● **GOAL OF THE EXERCISE**:
Can you quote the records below in full, word for word?

● **EXTRACTED MATERIAL**:

Calculated properties

We ran GGA-PBE on Cu2SiO4 (I41/amd) (+2.4% biaxial strain in the (001) plane) and found that its atomic volume is 11.2 Å³/atom.
We ran r²SCAN on trigonal Al1 As1 Ga1 Sb1 (P3m1, no. 156) (+0.5% [1-100] uniaxial strain) and found that its atomic volume is 26.0 Å³/atom.
We ran GGA-PBE on CoCu (R-3m) and found that its atomic volume is 11.4 Å³/atom.
We ran DFT-LDA on orthorhombic Nb₃Mo₃NiAl intermetallic (Pmm2, no. 25) and found that its atomic volume is 15.1 Å³/atom.
We ran PBE+D3(BJ) on monoclinic Na2 Sb2 Se3 Te1 (Pm, no. 6) (under biaxial strain of -3% in the (001) plane) and found that its atomic volume is 25.9 Å³/atom.
We ran rev-vdW-DF2 on trigonal Al3 B3 N4 Sb2 (P3m1, no. 156) and found that its atomic volume is 15.3 Å³/atom.
When PtPd2NiSi4 (Pm) (+1% uniaxial strain along [010]) is calculated with GGA-PBEsol, the atomic volume is 14.0 Å³/atom.
We ran rigid-ion Morse (force field) on tetragonal calcium titanium tin oxide Ca₂TiSnO₆ (P4/mmm, no. 123) and found that its atomic volume is 12.2 Å³/atom.
When DyFeGe (Pnma) is calculated with GGA-PBE, the atomic volume is 18.1 Å³/atom.
We ran GGA-PBE on cubic ordered Cs₀.₅Rb₀.₅Au (Fm-3m, no. 225) and found that its atomic volume is 39.7 Å³/atom.
When 1T-NiTe₂ (P-3m1, no. 164) is calculated with PBE+D3(BJ), the atomic volume is 21.7 Å³/atom. Measurements on NiTe2 (P-3m1) find a volume of 22.94 Å³/atom (diffraction).
We ran GGA-PBEsol on HfSiO4 (C2) and found that its atomic volume is 20.0 Å³/atom. In experiments on HfSiO4 (I41/amd), the volume is 10.73 Å³/atom (diffraction).
When In2GaAlO6 (R3) (+1.5% uniaxial strain along [11-20]) is calculated with MACE-MPA-0+D3(BJ) (machine-learned potential), the atomic volume is 10.8 Å³/atom.
We ran rSCAN on La2Au2GeSn (P3m1) and found that its atomic volume is 25.2 Å³/atom.
When PdAu (R-3m) (+2.4% biaxial strain in the (0001) plane) is calculated with GGA-PBE, the atomic volume is 17.1 Å³/atom.
We ran GGA-PBEsol on kesterite Cu₂ZnSnSe₄ (I-4, no. 82) (+1% [110] uniaxial strain) and found that its atomic volume is 22.8 Å³/atom. In the lab, unstrained Cu2ZnSnSe4 (I-42m) shows a volume of 22.93 Å³/atom (diffraction).
When trigonal indium gallium phosphide In₂GaP₃ (P3m1, no. 156) is calculated with GGA-PBEsol, the atomic volume is 23.6 Å³/atom.
When trigonal Al1 In7 P3 Sb5 (P3m1, no. 156) is calculated with GGA-PBEsol, the atomic volume is 30.0 Å³/atom.
We ran DFT-LDA on tetragonal lead calcium ruthenium oxide PbCaRu₂O₆ (I-42m, no. 121) and found that its atomic volume is 11.4 Å³/atom.
We ran GGA-PBEsol on the gallium nitride GaN and found that its atomic volume is 11.4 Å³/atom. In experiments on it, the volume is 11.52 Å³/atom (diffraction).
When monoclinic As3 Sb1 (Pm, no. 6) (at 2 gigapascals) is calculated with PET-OMAD-S+D3(BJ) (machine-learned potential), the atomic volume is 21.3 Å³/atom.
When orthorhombic Fe₃Co₂Ni intermetallic (Cmmm, no. 65) is calculated with EAM (force field) (remark: doubtful: it relaxed to a cell whose proportions differ from the given one's by over 8%), the atomic volume is 11.4 Å³/atom.
When cubic perovskite PbSnO₃ (at 5 gigapascals) is calculated with GGA-PBE, the atomic volume is 13.8 Å³/atom. Experimentally, PbSnO3 (Fd-3m) at ambient pressure has a volume of 15.39 Å³/atom (diffraction).
We ran DFT-LDA on Ge and found that its atomic volume is 21.8 Å³/atom. Measurements on it find a volume of 22.64 Å³/atom (298 K, diffraction).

● **RESPONSE AREA**:
Calculated properties

We ran GGA-PBE on Cu2SiO4 (I41/amd) (+2.4% biaxial strain in the (001) plane) and found that its atomic volume is 11.2 Å³/atom.
We ran r²SCAN on trigonal Al1 As1 Ga1 Sb1 (P3m1, no. 156) (+0.5% [1-100] uniaxial strain) and found that its atomic volume is 26.0 Å³/atom.
We ran GGA-PBE on CoCu (R-3m) and found that its atomic volume is 11.4 Å³/atom.
We ran DFT-LDA on orthorhombic Nb₃Mo₃NiAl intermetallic (Pmm2, no. 25) and found that its atomic volume is 15.1 Å³/atom.
We ran PBE+D3(BJ) on monoclinic Na2 Sb2 Se3 Te1 (Pm, no. 6) (under biaxial strain of -3% in the (001) plane) and found that its atomic volume is 25.9 Å³/atom.
We ran rev-vdW-DF2 on trigonal Al3 B3 N4 Sb2 (P3m1, no. 156) and found that its atomic volume is 15.3 Å³/atom.
When PtPd2NiSi4 (Pm) (+1% uniaxial strain along [010]) is calculated with GGA-PBEsol, the atomic volume is 14.0 Å³/atom.
We ran rigid-ion Morse (force field) on tetragonal calcium titanium tin oxide Ca₂TiSnO₆ (P4/mmm, no. 123) and found that its atomic volume is 12.2 Å³/atom.
When DyFeGe (Pnma) is calculated with GGA-PBE, the atomic volume is 18.1 Å³/atom.
We ran GGA-PBE on cubic ordered Cs₀.₅Rb₀.₅Au (Fm-3m, no. 225) and found that its atomic volume is 39.7 Å³/atom.
When 1T-NiTe₂ (P-3m1, no. 164) is calculated with PBE+D3(BJ), the atomic volume is 21.7 Å³/atom. Measurements on NiTe2 (P-3m1) find a volume of 22.94 Å³/atom (diffraction).
We ran GGA-PBEsol on HfSiO4 (C2) and found that its atomic volume is 20.0 Å³/atom. In experiments on HfSiO4 (I41/amd), the volume is 10.73 Å³/atom (diffraction).
When In2GaAlO6 (R3) (+1.5% uniaxial strain along [11-20]) is calculated with MACE-MPA-0+D3(BJ) (machine-learned potential), the atomic volume is 10.8 Å³/atom.
We ran rSCAN on La2Au2GeSn (P3m1) and found that its atomic volume is 25.2 Å³/atom.
When PdAu (R-3m) (+2.4% biaxial strain in the (0001) plane) is calculated with GGA-PBE, the atomic volume is 17.1 Å³/atom.
We ran GGA-PBEsol on kesterite Cu₂ZnSnSe₄ (I-4, no. 82) (+1% [110] uniaxial strain) and found that its atomic volume is 22.8 Å³/atom. In the lab, unstrained Cu2ZnSnSe4 (I-42m) shows a volume of 22.93 Å³/atom (diffraction).
When trigonal indium gallium phosphide In₂GaP₃ (P3m1, no. 156) is calculated with GGA-PBEsol, the atomic volume is 23.6 Å³/atom.
When trigonal Al1 In7 P3 Sb5 (P3m1, no. 156) is calculated with GGA-PBEsol, the atomic volume is 30.0 Å³/atom.
We ran DFT-LDA on tetragonal lead calcium ruthenium oxide PbCaRu₂O₆ (I-42m, no. 121) and found that its atomic volume is 11.4 Å³/atom.
We ran GGA-PBEsol on the gallium nitride GaN and found that its atomic volume is 11.4 Å³/atom. In experiments on it, the volume is 11.52 Å³/atom (diffraction).
When monoclinic As3 Sb1 (Pm, no. 6) (at 2 gigapascals) is calculated with PET-OMAD-S+D3(BJ) (machine-learned potential), the atomic volume is 21.3 Å³/atom.
When orthorhombic Fe₃Co₂Ni intermetallic (Cmmm, no. 65) is calculated with EAM (force field) (remark: doubtful: it relaxed to a cell whose proportions differ from the given one's by over 8%), the atomic volume is 11.4 Å³/atom.
When cubic perovskite PbSnO₃ (at 5 gigapascals) is calculated with GGA-PBE, the atomic volume is 13.8 Å³/atom. Experimentally, PbSnO3 (Fd-3m) at ambient pressure has a volume of 15.39 Å³/atom (diffraction).
We ran DFT-LDA on Ge and found that its atomic volume is 21.8 Å³/atom. Measurements on it find a volume of 22.64 Å³/atom (298 K, diffraction).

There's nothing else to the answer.